Excerpt to read —
Three years later, when Kim Dae-jung was elected president of South Korea in 1997, he expanded this by instituting the so-called “Sunshine Policy” that was ostensibly an outreach program to develop accommodations with North Korea. Later, witnesses have reported on huge sums of money – by some accounts as high as $1.5 billion – passed furtively to North Korea to bring it to the table. Along the way the abhorrent human rights abuses in North Korea were intentionally ignored. At the time U.S. policy makers went along with this policy of intentional ignorance, citing a need to deal with the most critical nuclear issues first. This crass abandonment of North Korean innocents to the death camps and starvation conditions imposed by the dictatorial Kim Jong-il raised the ire of many in America – including then-candidate George W. Bush – as well as people of conscience inside South Korea.

Your goal — List every person mentioned by name in the passage above on the Sunshine Policy, in order of first appearance.

Information supplied —
Relaxed crystal structures

Mg15PdHf8O32 (P1), relaxed in r2SCAN:
{"group": "P1", "cell": {"a": 10.95, "b": 8.304, "c": 8.449, "alpha": 75.85, "beta": 79.1, "gamma": 99.07}, "sites": [["Pd", "1a", 0.3663, 0.2137, 0.7287], ["Mg", "1a", 0.1361, 0.1341, 0.6158], ["Mg", "1a", 0.8572, 0.3636, 0.8833], ["Mg", "1a", 0.6455, 0.2586, 0.7484], ["Mg", "1a", 0.3541, 0.4882, 0.0064], ["Mg", "1a", 0.1502, 0.3826, 0.8617], ["Mg", "1a", 0.854, 0.6129, 0.1335], ["Mg", "1a", 0.6463, 0.5125, 0.9885], ["Mg", "1a", 0.3534, 0.7385, 0.2628], ["Mg", "1a", 0.1465, 0.6336, 0.1155], ["Mg", "1a", 0.8529, 0.8631, 0.3869], ["Mg", "1a", 0.6459, 0.7632, 0.2423], ["Mg", "1a", 0.3534, 0.9975, 0.5141], ["Mg", "1a", 0.1473, 0.8874, 0.3663], ["Mg", "1a", 0.8533, 0.1143, 0.6339], ["Mg", "1a", 0.6429, 0.0104, 0.4952], ["Hf", "1a", 0.0017, -0.0048, 0.0022], ["Hf", "1a", 0.502, 0.1244, 0.1318], ["Hf", "1a", -0.0007, 0.2491, 0.2488], ["Hf", "1a", 0.4982, 0.3818, 0.3679], ["Hf", "1a", -0.002, 0.5004, 0.4988], ["Hf", "1a", 0.4931, 0.6285, 0.6283], ["Hf", "1a", 0.0016, 0.7473, 0.75], ["Hf", "1a", 0.4979, 0.8761, 0.8773], ["O", "1a", 0.1717, 0.1488, 0.8365], ["O", "1a", 0.3181, 0.2426, 0.5035], ["O", "1a", 0.4478, 0.1078, 0.9151], ["O", "1a", 0.0449, 0.2678, 0.4768], ["O", "1a", 0.6668, 0.2835, 0.9698], ["O", "1a", 0.8343, 0.3418, 0.6606], ["O", "1a", 0.9537, 0.2281, 0.0173], ["O", "1a", 0.5443, 0.3758, 0.6054], ["O", "1a", 0.1634, 0.4056, 0.0906], ["O", "1a", 0.3286, 0.5003, 0.7791], ["O", "1a", 0.4518, 0.3588, 0.1437], ["O", "1a", 0.0504, 0.5157, 0.7257], ["O", "1a", 0.6628, 0.5381, 0.2121], ["O", "1a", 0.8376, 0.5903, 0.9103], ["O", "1a", 0.9476, 0.48, 0.2718], ["O", "1a", 0.5518, 0.6465, 0.8506], ["O", "1a", 0.1618, 0.66, 0.3392], ["O", "1a", 0.3374, 0.7143, 0.0396], ["O", "1a", 0.452, 0.6105, 0.3976], ["O", "1a", 0.0525, 0.7664, 0.976], ["O", "1a", 0.6632, 0.7844, 0.4654], ["O", "1a", 0.8391, 0.8395, 0.1613], ["O", "1a", 0.9478, 0.7308, 0.5252], ["O", "1a", 0.5537, 0.8964, 0.1011], ["O", "1a", 0.1633, 0.9111, 0.5903], ["O", "1a", 0.3386, 0.9642, 0.2922], ["O", "1a", 0.4516, 0.8607, 0.6463], ["O", "1a", 0.0522, 0.0186, 0.2273], ["O", "1a", 0.6624, 0.0345, 0.7186], ["O", "1a", 0.8345, 0.0905, 0.4097], ["O", "1a", 0.9499, 0.9821, 0.7738], ["O", "1a", 0.5471, 0.1482, 0.3608]]}

Mg16Hf7TcO32 (C2/m), relaxed in r2SCAN:
{"group": "C2/m", "cell": {"a": 10.245, "b": 13.168, "c": 10.976, "beta": 106.55}, "sites": [["Mg", "4i", 0.2389, 0, 0.3538], ["Mg", "4i", 0.2642, 0, 0.6478], ["Mg", "8j", 0.2373, 0.3759, 0.8542], ["Mg", "8j", 0.2388, 0.2502, 0.3533], ["Mg", "8j", 0.2415, 0.124, 0.8558], ["Hf", "2a", 0, 0, 0], ["Hf", "4g", 0, 0.2507, 0], ["Hf", "4h", 0, 0.1244, 0.5], ["Hf", "4h", 0, 0.3747, 0.5], ["Tc", "2b", 0, 0.5, 0], ["O", "4i", 0.1023, 0, 0.4466], ["O", "4i", 0.1609, 0, 0.1628], ["O", "4i", 0.3441, 0, 0.8394], ["O", "4i", 0.3967, 0, 0.5514], ["O", "8j", 0.1025, 0.378, 0.9504], ["O", "8j", 0.103, 0.1255, 0.9475], ["O", "8j", 0.1031, 0.2497, 0.4478], ["O", "8j", 0.1603, 0.3749, 0.6634], ["O", "8j", 0.1619, 0.124, 0.6637], ["O", "8j", 0.1615, 0.2495, 0.1624]]}

Mg16Hf7TcO32 (C2/m), relaxed in HSEsol:
{"group": "C2/m", "cell": {"a": 10.181, "b": 13.087, "c": 10.912, "beta": 106.62}, "sites": [["Mg", "4i", 0.2389, 0, 0.3538], ["Mg", "4i", 0.2646, 0, 0.6481], ["Mg", "8j", 0.2371, 0.3759, 0.8545], ["Mg", "8j", 0.2388, 0.2502, 0.3533], ["Mg", "8j", 0.2416, 0.1238, 0.8559], ["Hf", "2a", 0, 0, 0], ["Hf", "4g", 0, 0.251, 0], ["Hf", "4h", 0, 0.1244, 0.5], ["Hf", "4h", 0, 0.3746, 0.5], ["Tc", "2b", 0, 0.5, 0], ["O", "4i", 0.1023, 0, 0.447], ["O", "4i", 0.1609, 0, 0.1629], ["O", "4i", 0.3451, 0, 0.8399], ["O", "4i", 0.3966, 0, 0.5509], ["O", "8j", 0.102, 0.3789, 0.9509], ["O", "8j", 0.1031, 0.1257, 0.948], ["O", "8j", 0.1032, 0.2497, 0.4483], ["O", "8j", 0.1603, 0.3749, 0.6636], ["O", "8j", 0.162, 0.1239, 0.6638], ["O", "8j", 0.1616, 0.2495, 0.1623]]}

Mg16Hf7TaO32 (C2/m), relaxed in r2SCAN:
{"group": "C2/m", "cell": {"a": 10.244, "b": 13.242, "c": 10.954, "beta": 106.52}, "sites": [["Mg", "4i", 0.239, 0, 0.3535], ["Mg", "4i", 0.2621, 0, 0.6465], ["Mg", "8j", 0.2377, 0.3758, 0.8545], ["Mg", "8j", 0.2393, 0.2498, 0.3539], ["Mg", "8j", 0.2411, 0.1261, 0.856], ["Hf", "2a", 0, 0, 0], ["Hf", "4g", 0, 0.249, 0], ["Hf", "4h", 0, 0.1247, 0.5], ["Hf", "4h", 0, 0.3749, 0.5], ["Ta", "2b", 0, 0.5, 0], ["O", "4i", 0.1028, 0, 0.4477], ["O", "4i", 0.1616, 0, 0.1631], ["O", "4i", 0.3452, 0, 0.8416], ["O", "4i", 0.3975, 0, 0.5525], ["O", "8j", 0.1033, 0.1241, 0.9475], ["O", "8j", 0.1031, 0.2495, 0.4484], ["O", "8j", 0.1035, 0.3727, 0.9508], ["O", "8j", 0.1604, 0.3752, 0.663], ["O", "8j", 0.1612, 0.2487, 0.1637], ["O", "8j", 0.1623, 0.124, 0.6639]]}

Mg15AuHf8O32 (P1), relaxed in r2SCAN:
{"group": "P1", "cell": {"a": 11.039, "b": 8.332, "c": 8.429, "alpha": 75.91, "beta": 79.19, "gamma": 99.45}, "sites": [["Au", "1a", 0.3625, 0.1893, 0.7387], ["Mg", "1a", 0.1358, 0.1349, 0.6106], ["Mg", "1a", 0.8568, 0.3634, 0.8847], ["Mg", "1a", 0.6491, 0.2632, 0.7435], ["Mg", "1a", 0.3532, 0.4829, 0.0112], ["Mg", "1a", 0.1535, 0.3916, 0.8559], ["Mg", "1a", 0.8536, 0.6116, 0.1356], ["Mg", "1a", 0.6475, 0.5108, 0.9887], ["Mg", "1a", 0.3535, 0.7361, 0.264], ["Mg", "1a", 0.148, 0.637, 0.1119], ["Mg", "1a", 0.8523, 0.8623, 0.3887], ["Mg", "1a", 0.6468, 0.762, 0.2425], ["Mg", "1a", 0.3524, 0.9889, 0.5156], ["Mg", "1a", 0.1483, 0.889, 0.3624], ["Mg", "1a", 0.8532, 0.1142, 0.6347], ["Mg", "1a", 0.6443, 0.0105, 0.4952], ["Hf", "1a", -0.0033, -0.0035, 0.0026], ["Hf", "1a", 0.5053, 0.1231, 0.1351], ["Hf", "1a", -0.0018, 0.2501, 0.2473], ["Hf", "1a", 0.5018, 0.3815, 0.3717], ["Hf", "1a", -0.0011, 0.5011, 0.498], ["Hf", "1a", 0.498, 0.6249, 0.628], ["Hf", "1a", 0.0001, 0.7486, 0.7497], ["Hf", "1a", 0.5028, 0.8703, 0.8787], ["O", "1a", 0.1564, 0.1612, 0.8316], ["O", "1a", 0.3208, 0.2332, 0.5043], ["O", "1a", 0.4507, 0.1002, 0.9191], ["O", "1a", 0.0462, 0.2704, 0.4746], ["O", "1a", 0.6665, 0.2836, 0.9683], ["O", "1a", 0.8375, 0.3408, 0.6615], ["O", "1a", 0.9456, 0.2247, 0.0242], ["O", "1a", 0.5623, 0.3988, 0.5944], ["O", "1a", 0.1616, 0.4087, 0.0872], ["O", "1a", 0.3353, 0.4894, 0.7816], ["O", "1a", 0.4532, 0.3559, 0.1459], ["O", "1a", 0.0512, 0.5193, 0.7255], ["O", "1a", 0.6628, 0.5376, 0.2116], ["O", "1a", 0.8384, 0.5887, 0.9118], ["O", "1a", 0.9473, 0.4798, 0.2719], ["O", "1a", 0.5565, 0.6475, 0.8508], ["O", "1a", 0.1621, 0.6615, 0.3373], ["O", "1a", 0.3399, 0.7114, 0.0395], ["O", "1a", 0.4509, 0.607, 0.3987], ["O", "1a", 0.0532, 0.7714, 0.9751], ["O", "1a", 0.6633, 0.7874, 0.4642], ["O", "1a", 0.8377, 0.8368, 0.1634], ["O", "1a", 0.9474, 0.7295, 0.5241], ["O", "1a", 0.5559, 0.8955, 0.1033], ["O", "1a", 0.162, 0.911, 0.5887], ["O", "1a", 0.3403, 0.9621, 0.2917], ["O", "1a", 0.4526, 0.8573, 0.6486], ["O", "1a", 0.0528, 0.0208, 0.2247], ["O", "1a", 0.6627, 0.0371, 0.7179], ["O", "1a", 0.8359, 0.0895, 0.411], ["O", "1a", 0.9462, 0.9778, 0.7729], ["O", "1a", 0.5497, 0.1482, 0.362]]}

Mg16Hf7ZrO32 (C2/m), relaxed in r2SCAN:
{"group": "C2/m", "cell": {"a": 10.271, "b": 13.223, "c": 10.975, "beta": 106.36}, "sites": [["Mg", "4i", 0.239, 0, 0.3539], ["Mg", "4i", 0.2603, 0, 0.6456], ["Mg", "8j", 0.2387, 0.1254, 0.8538], ["Mg", "8j", 0.239, 0.2499, 0.354], ["Mg", "8j", 0.2394, 0.3749, 0.8538], ["Hf", "2a", 0, 0, 0], ["Hf", "4g", 0, 0.2497, 0], ["Hf", "4h", 0, 0.1251, 0.5], ["Hf", "4h", 0, 0.3751, 0.5], ["Zr", "2b", 0, 0.5, 0], ["O", "4i", 0.1031, 0, 0.4481], ["O", "4i", 0.1608, 0, 0.163], ["O", "4i", 0.3379, 0, 0.8369], ["O", "4i", 0.3972, 0, 0.5524], ["O", "8j", 0.1029, 0.1247, 0.9479], ["O", "8j", 0.1029, 0.25, 0.4479], ["O", "8j", 0.1034, 0.3737, 0.9478], ["O", "8j", 0.1607, 0.1252, 0.6628], ["O", "8j", 0.1606, 0.2499, 0.1632], ["O", "8j", 0.1609, 0.3751, 0.6628]]}

Mg15PtHf8O32 (P1), relaxed in r2SCAN:
{"group": "P1", "cell": {"a": 10.951, "b": 8.302, "c": 8.453, "alpha": 75.71, "beta": 79.01, "gamma": 98.92}, "sites": [["Pt", "1a", 0.3683, 0.2093, 0.7247], ["Mg", "1a", 0.1347, 0.1328, 0.6157], ["Mg", "1a", 0.858, 0.3632, 0.8839], ["Mg", "1a", 0.6476, 0.2586, 0.7502], ["Mg", "1a", 0.355, 0.4896, 0.006], ["Mg", "1a", 0.1516, 0.3815, 0.8616], ["Mg", "1a", 0.8536, 0.612, 0.1338], ["Mg", "1a", 0.6461, 0.5132, 0.9888], ["Mg", "1a", 0.3544, 0.7391, 0.2625], ["Mg", "1a", 0.1463, 0.6325, 0.1161], ["Mg", "1a", 0.8532, 0.8625, 0.3865], ["Mg", "1a", 0.6454, 0.7636, 0.2415], ["Mg", "1a", 0.3532, 0.9981, 0.5172], ["Mg", "1a", 0.1483, 0.8871, 0.3663], ["Mg", "1a", 0.853, 0.1134, 0.6338], ["Mg", "1a", 0.643, 0.0098, 0.4952], ["Hf", "1a", 0.002, -0.0064, 0.0025], ["Hf", "1a", 0.5024, 0.1244, 0.1338], ["Hf", "1a", -0.0001, 0.2485, 0.2487], ["Hf", "1a", 0.4978, 0.3818, 0.3683], ["Hf", "1a", -0.0015, 0.5, 0.4987], ["Hf", "1a", 0.4941, 0.6281, 0.6288], ["Hf", "1a", 0.0021, 0.7461, 0.75], ["Hf", "1a", 0.4946, 0.8795, 0.8743], ["O", "1a", 0.1747, 0.1449, 0.8357], ["O", "1a", 0.3146, 0.2485, 0.5014], ["O", "1a", 0.4466, 0.114, 0.9171], ["O", "1a", 0.0442, 0.2667, 0.4764], ["O", "1a", 0.6678, 0.2833, 0.9714], ["O", "1a", 0.8353, 0.3409, 0.6617], ["O", "1a", 0.9561, 0.2278, 0.0158], ["O", "1a", 0.5466, 0.3725, 0.6058], ["O", "1a", 0.1642, 0.4047, 0.091], ["O", "1a", 0.3284, 0.5036, 0.779], ["O", "1a", 0.4524, 0.3599, 0.1442], ["O", "1a", 0.0511, 0.5149, 0.7256], ["O", "1a", 0.6627, 0.5381, 0.2124], ["O", "1a", 0.8377, 0.59, 0.9104], ["O", "1a", 0.9481, 0.4798, 0.2716], ["O", "1a", 0.551, 0.648, 0.8516], ["O", "1a", 0.1624, 0.6595, 0.3394], ["O", "1a", 0.3365, 0.716, 0.039], ["O", "1a", 0.4531, 0.6109, 0.3981], ["O", "1a", 0.0525, 0.7651, 0.9758], ["O", "1a", 0.6641, 0.7838, 0.4647], ["O", "1a", 0.8394, 0.8395, 0.1605], ["O", "1a", 0.9478, 0.7299, 0.5257], ["O", "1a", 0.5522, 0.8967, 0.0998], ["O", "1a", 0.163, 0.9108, 0.5902], ["O", "1a", 0.3391, 0.9642, 0.2941], ["O", "1a", 0.4532, 0.8588, 0.6433], ["O", "1a", 0.0523, 0.0173, 0.2273], ["O", "1a", 0.6616, 0.0345, 0.719], ["O", "1a", 0.8345, 0.09, 0.4094], ["O", "1a", 0.9505, 0.9824, 0.774], ["O", "1a", 0.547, 0.1484, 0.3611]]}

AgMg15Hf8O32 (Cm), relaxed in r2SCAN:
{"group": "Cm", "cell": {"a": 10.316, "b": 13.217, "c": 11.024, "beta": 106.63}, "sites": [["Ag", "2a", 0, 0, 0], ["Mg", "2a", 0.0125, 0, 0.2873], ["Mg", "2a", 0.492, 0, 0.9949], ["Mg", "2a", 0.5145, 0, 0.2886], ["Mg", "4b", 0.0163, 0.2483, 0.2877], ["Mg", "4b", 0.0195, 0.3747, 0.7899], ["Mg", "4b", 0.0207, 0.1267, 0.7848], ["Mg", "4b", 0.4944, 0.126, 0.4948], ["Mg", "4b", 0.4949, 0.2518, 0.9951], ["Mg", "4b", 0.4972, 0.3753, 0.497], ["Hf", "2a", 0.2581, 0, 0.6395], ["Hf", "2a", 0.7543, 0, 0.6393], ["Hf", "4b", 0.2523, 0.3751, 0.1462], ["Hf", "4b", 0.2573, 0.2502, 0.6408], ["Hf", "4b", 0.2593, 0.1272, 0.1396], ["O", "2a", 0.0974, 0, 0.477], ["O", "2a", 0.1509, 0, 0.1932], ["O", "2a", 0.3596, 0, 0.0918], ["O", "2a", 0.4182, 0, 0.8033], ["O", "2a", 0.5936, 0, 0.4799], ["O", "2a", 0.6505, 0, 0.1987], ["O", "2a", 0.8492, 0, 0.0989], ["O", "2a", 0.9221, 0, 0.7993], ["O", "4b", 0.0927, 0.3751, 0.9819], ["O", "4b", 0.0961, 0.2504, 0.4788], ["O", "4b", 0.1164, 0.1373, 0.969], ["O", "4b", 0.1523, 0.2465, 0.1945], ["O", "4b", 0.1536, 0.1246, 0.6893], ["O", "4b", 0.1551, 0.3752, 0.695], ["O", "4b", 0.3593, 0.3755, 0.5891], ["O", "4b", 0.3602, 0.1257, 0.5889], ["O", "4b", 0.3625, 0.253, 0.0942], ["O", "4b", 0.4146, 0.3748, 0.308], ["O", "4b", 0.4168, 0.2502, 0.804], ["O", "4b", 0.4177, 0.1257, 0.3045]]}

Mg16Hf7NbO32 (C2/m), relaxed in r2SCAN:
{"group": "C2/m", "cell": {"a": 10.253, "b": 13.234, "c": 10.957, "beta": 106.56}, "sites": [["Mg", "4i", 0.2388, 0, 0.3536], ["Mg", "4i", 0.2617, 0, 0.646], ["Mg", "8j", 0.2392, 0.2499, 0.354], ["Mg", "8j", 0.2385, 0.3756, 0.8544], ["Mg", "8j", 0.2411, 0.126, 0.8563], ["Hf", "2a", 0, 0, 0], ["Hf", "4g", 0, 0.2496, 0], ["Hf", "4h", 0, 0.1248, 0.5], ["Hf", "4h", 0, 0.375, 0.5], ["Nb", "2b", 0, 0.5, 0], ["O", "4i", 0.103, 0, 0.448], ["O", "4i", 0.1613, 0, 0.1633], ["O", "4i", 0.3455, 0, 0.8413], ["O", "4i", 0.3976, 0, 0.5527], ["O", "8j", 0.1034, 0.1241, 0.9478], ["O", "8j", 0.1031, 0.2495, 0.4484], ["O", "8j", 0.104, 0.3725, 0.9499], ["O", "8j", 0.1609, 0.2491, 0.1638], ["O", "8j", 0.1607, 0.3751, 0.6628], ["O", "8j", 0.1621, 0.124, 0.664]]}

Result for this exercise — Kim Dae-jung, Kim Jong-il, George W. Bush